▶ Assignment
Word for word, restate the entries that follow.

▶ Input records
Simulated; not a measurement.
{"formula": "Pd2Hg5", "space_group": "P4/mbm", "property": "Bader charges", "method": {"name": "r²SCAN, with Bader's analysis of the density", "program": "our DFT code", "known_error": "In our tests on over 100 crystals, our DFT code's and VASP's mean charges of an element differed by 0.01 e in the median, and by about 0.3 e at most, in perchlorates, where our DFT code's match a calculation with all the electrons."}, "notes": ["A Bader charge is not an oxidation state: in a salt it's usually smaller, and in an alloy it also counts how the atoms share the space.", "Our own script averages the atoms' charges, and gives any maximum of the density on a bond between two like atoms of a non-metal or metalloid to those atoms.", "Electrons between the atoms, as in an electride, count as an atom's unless the density has a maximum there.", "The values leave out spin–orbit coupling."], "values": {"mean_charges_e": {"Pd": -0.09, "Hg": 0.04}, "mean_basin_volumes_Å3": {"Pd": 17.3, "Hg": 21.5}}, "structure": {"cell": {"a": 9.772, "c": 2.971}, "sites": [["Pd", "4g", 0.1801, 0.6801, 0], ["Hg", "2c", 0, 0.5, 0.5], ["Hg", "8j", 0.0641, 0.2041, 0.5]], "relaxed_in": "r²SCAN", "starting_structure": "a calculated one from the Materials Project"}, "ground_state": {"method": "r²SCAN", "program": "our DFT code", "energy_above_hull_meV_per_atom": 55, "magnetic_order": "none"}, "run_times": {"this_property": ["Our DFT code, r²SCAN single point with Bader charges (14 atoms, 324 k-points): 74 s on 4 vCPUs (Intel Xeon)."]}}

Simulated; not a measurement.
{"formula": "Y4ZrSb5", "space_group": "I4/m", "property": "plasma frequency and Fermi velocity", "method": {"name": "r²SCAN+rVV10", "program": "The DFT code and BoltzTraP2 26.3.1", "known_error": "In our tests on 28 metals, its plasma frequencies missed the measured ones by 13% in the median and were mostly too high, most of all in the magnets Fe and FeSn, at 1.7 and 2.6 times the measured."}, "notes": ["BoltzTraP2 interpolated the bands from 282 irreducible k-points. The sums over the Fermi surface are at 300 K, without spin–orbit coupling. The plasma frequency is Drude's, unscreened. All electrons are taken to have one mean free path λ, which isn't calculated. Correlations that make electrons heavier are left out."], "structure": {"cell": {"a": 9.64, "c": 6.099}, "sites": [["Y", "8h", 0.1987, 0.4037, 0], ["Zr", "2a", 0, 0, 0], ["Sb", "2b", 0, 0, 0.5], ["Sb", "8h", 0.0985, 0.7086, 0]], "relaxed_in": "r²SCAN+rVV10", "starting_structure": "a calculated one from the Alexandria database"}, "values": {"plasma_frequency_eV": 3.03, "rms_fermi_velocity_1e5_m_per_s": 6.28, "resistivity_times_mean_free_path_1e-16_ohm_m2": 34.1, "lowest_plasma_frequency_eV": 2.97, "highest_plasma_frequency_eV": 3.15, "resistivity_times_mean_free_path_along_best_axis_1e-16_ohm_m2": 31.6, "resistivity_times_mean_free_path_along_worst_axis_1e-16_ohm_m2": 35.5}, "ground_state": {"method": "r²SCAN+rVV10", "program": "dft", "energy_above_hull_meV_per_atom": 33, "magnetic_order": "none"}, "notes_on_the_results": {"notes": ["The plasma frequency is 2.97 eV in the ab plane and 3.15 along c, with a root mean square of 3.03. On their own k-mesh, these sums have 0.25 states per eV and atom at the Fermi level.", "The resistivity times λ is 35.5 × 10⁻¹⁶ Ω m² in the ab plane and 31.6 along c, with a harmonic mean of 34.1."]}, "run_times": {"this_property": ["r²SCAN+rVV10 single point with band energies, 5 runs (10 atoms, 160 k-points): from 10 s (bands at 42 k-points) to 21 s (bands at 320 k-points) on 16 vCPUs, summing to 75 s.", "BoltzTraP2, band interpolation and Boltzmann transport, 3 runs (10 atoms, 8 bands): from 4 s (42 irreducible k-points) to 5 s (282 irreducible k-points) on 4 vCPUs (AMD EPYC), summing to 13 s.", "Together these used 21 vCPU-minutes."]}}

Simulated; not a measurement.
{"formula": "Nb2Fe3Ru", "space_group": "P6_3/mmc", "property": "Bader charges", "method": {"name": "r²SCAN, with Bader's analysis of the density", "program": "our DFT code", "known_error": "In our tests on over 100 crystals, our DFT code's and VASP's mean charges of an element differed by 0.01 e in the median, and by about 0.3 e at most, in perchlorates, where our DFT code's match a calculation with all the electrons."}, "notes": ["A Bader charge is not an oxidation state: in a salt it's usually smaller, and in an alloy it also counts how the atoms share the space.", "Our own script averages the atoms' charges, and gives any maximum of the density on a bond between two like atoms of a non-metal or metalloid to those atoms.", "Electrons between the atoms, as in an electride, count as an atom's unless the density has a maximum there.", "The remaining notes are on the crystal's structure and ground state.", "r²SCAN puts the magnetic metals Cr, Fe and Co too low in energy beside many of their compounds, so one that has been made can seem unstable, most of all where that element is among its competing phases.", "r²SCAN can give a metal moments that are too large, or that the real one lacks, and can choose the wrong order."], "values": {"mean_charges_e": {"Nb": 0.94, "Fe": -0.22, "Ru": -1.22}, "mean_basin_volumes_Å3": {"Nb": 14.8, "Fe": 12.5, "Ru": 17.8}}, "structure": {"cell": {"a": 4.896, "c": 8.168}, "sites": [["Nb", "4f", "1/3", "2/3", 0.0579], ["Fe", "6h", 0.8281, 0.6562, 0.25], ["Ru", "2a", 0, 0, 0]], "relaxed_in": "r²SCAN", "starting_structure": "a calculated one from the Alexandria database"}, "ground_state": {"method": "r²SCAN", "program": "our DFT code", "energy_above_hull_meV_per_atom": 54, "magnetic_order": "antiferromagnetic"}, "run_times": {"this_property": ["Our DFT code, r²SCAN single point with Bader charges (12 atoms, 600 k-points, spin-polarised): 60 s on 16 vCPUs (AMD EPYC)."]}}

▶ Answer box
Simulated; not a measurement.
{"formula": "Pd2Hg5", "space_group": "P4/mbm", "property": "Bader charges", "method": {"name": "r²SCAN, with Bader's analysis of the density", "program": "our DFT code", "known_error": "In our tests on over 100 crystals, our DFT code's and VASP's mean charges of an element differed by 0.01 e in the median, and by about 0.3 e at most, in perchlorates, where our DFT code's match a calculation with all the electrons."}, "notes": ["A Bader charge is not an oxidation state: in a salt it's usually smaller, and in an alloy it also counts how the atoms share the space.", "Our own script averages the atoms' charges, and gives any maximum of the density on a bond between two like atoms of a non-metal or metalloid to those atoms.", "Electrons between the atoms, as in an electride, count as an atom's unless the density has a maximum there.", "The values leave out spin–orbit coupling."], "values": {"mean_charges_e": {"Pd": -0.09, "Hg": 0.04}, "mean_basin_volumes_Å3": {"Pd": 17.3, "Hg": 21.5}}, "structure": {"cell": {"a": 9.772, "c": 2.971}, "sites": [["Pd", "4g", 0.1801, 0.6801, 0], ["Hg", "2c", 0, 0.5, 0.5], ["Hg", "8j", 0.0641, 0.2041, 0.5]], "relaxed_in": "r²SCAN", "starting_structure": "a calculated one from the Materials Project"}, "ground_state": {"method": "r²SCAN", "program": "our DFT code", "energy_above_hull_meV_per_atom": 55, "magnetic_order": "none"}, "run_times": {"this_property": ["Our DFT code, r²SCAN single point with Bader charges (14 atoms, 324 k-points): 74 s on 4 vCPUs (Intel Xeon)."]}}

Simulated; not a measurement.
{"formula": "Y4ZrSb5", "space_group": "I4/m", "property": "plasma frequency and Fermi velocity", "method": {"name": "r²SCAN+rVV10", "program": "The DFT code and BoltzTraP2 26.3.1", "known_error": "In our tests on 28 metals, its plasma frequencies missed the measured ones by 13% in the median and were mostly too high, most of all in the magnets Fe and FeSn, at 1.7 and 2.6 times the measured."}, "notes": ["BoltzTraP2 interpolated the bands from 282 irreducible k-points. The sums over the Fermi surface are at 300 K, without spin–orbit coupling. The plasma frequency is Drude's, unscreened. All electrons are taken to have one mean free path λ, which isn't calculated. Correlations that make electrons heavier are left out."], "structure": {"cell": {"a": 9.64, "c": 6.099}, "sites": [["Y", "8h", 0.1987, 0.4037, 0], ["Zr", "2a", 0, 0, 0], ["Sb", "2b", 0, 0, 0.5], ["Sb", "8h", 0.0985, 0.7086, 0]], "relaxed_in": "r²SCAN+rVV10", "starting_structure": "a calculated one from the Alexandria database"}, "values": {"plasma_frequency_eV": 3.03, "rms_fermi_velocity_1e5_m_per_s": 6.28, "resistivity_times_mean_free_path_1e-16_ohm_m2": 34.1, "lowest_plasma_frequency_eV": 2.97, "highest_plasma_frequency_eV": 3.15, "resistivity_times_mean_free_path_along_best_axis_1e-16_ohm_m2": 31.6, "resistivity_times_mean_free_path_along_worst_axis_1e-16_ohm_m2": 35.5}, "ground_state": {"method": "r²SCAN+rVV10", "program": "dft", "energy_above_hull_meV_per_atom": 33, "magnetic_order": "none"}, "notes_on_the_results": {"notes": ["The plasma frequency is 2.97 eV in the ab plane and 3.15 along c, with a root mean square of 3.03. On their own k-mesh, these sums have 0.25 states per eV and atom at the Fermi level.", "The resistivity times λ is 35.5 × 10⁻¹⁶ Ω m² in the ab plane and 31.6 along c, with a harmonic mean of 34.1."]}, "run_times": {"this_property": ["r²SCAN+rVV10 single point with band energies, 5 runs (10 atoms, 160 k-points): from 10 s (bands at 42 k-points) to 21 s (bands at 320 k-points) on 16 vCPUs, summing to 75 s.", "BoltzTraP2, band interpolation and Boltzmann transport, 3 runs (10 atoms, 8 bands): from 4 s (42 irreducible k-points) to 5 s (282 irreducible k-points) on 4 vCPUs (AMD EPYC), summing to 13 s.", "Together these used 21 vCPU-minutes."]}}

Simulated; not a measurement.
{"formula": "Nb2Fe3Ru", "space_group": "P6_3/mmc", "property": "Bader charges", "method": {"name": "r²SCAN, with Bader's analysis of the density", "program": "our DFT code", "known_error": "In our tests on over 100 crystals, our DFT code's and VASP's mean charges of an element differed by 0.01 e in the median, and by about 0.3 e at most, in perchlorates, where our DFT code's match a calculation with all the electrons."}, "notes": ["A Bader charge is not an oxidation state: in a salt it's usually smaller, and in an alloy it also counts how the atoms share the space.", "Our own script averages the atoms' charges, and gives any maximum of the density on a bond between two like atoms of a non-metal or metalloid to those atoms.", "Electrons between the atoms, as in an electride, count as an atom's unless the density has a maximum there.", "The remaining notes are on the crystal's structure and ground state.", "r²SCAN puts the magnetic metals Cr, Fe and Co too low in energy beside many of their compounds, so one that has been made can seem unstable, most of all where that element is among its competing phases.", "r²SCAN can give a metal moments that are too large, or that the real one lacks, and can choose the wrong order."], "values": {"mean_charges_e": {"Nb": 0.94, "Fe": -0.22, "Ru": -1.22}, "mean_basin_volumes_Å3": {"Nb": 14.8, "Fe": 12.5, "Ru": 17.8}}, "structure": {"cell": {"a": 4.896, "c": 8.168}, "sites": [["Nb", "4f", "1/3", "2/3", 0.0579], ["Fe", "6h", 0.8281, 0.6562, 0.25], ["Ru", "2a", 0, 0, 0]], "relaxed_in": "r²SCAN", "starting_structure": "a calculated one from the Alexandria database"}, "ground_state": {"method": "r²SCAN", "program": "our DFT code", "energy_above_hull_meV_per_atom": 54, "magnetic_order": "antiferromagnetic"}, "run_times": {"this_property": ["Our DFT code, r²SCAN single point with Bader charges (12 atoms, 600 k-points, spin-polarised): 60 s on 16 vCPUs (AMD EPYC)."]}}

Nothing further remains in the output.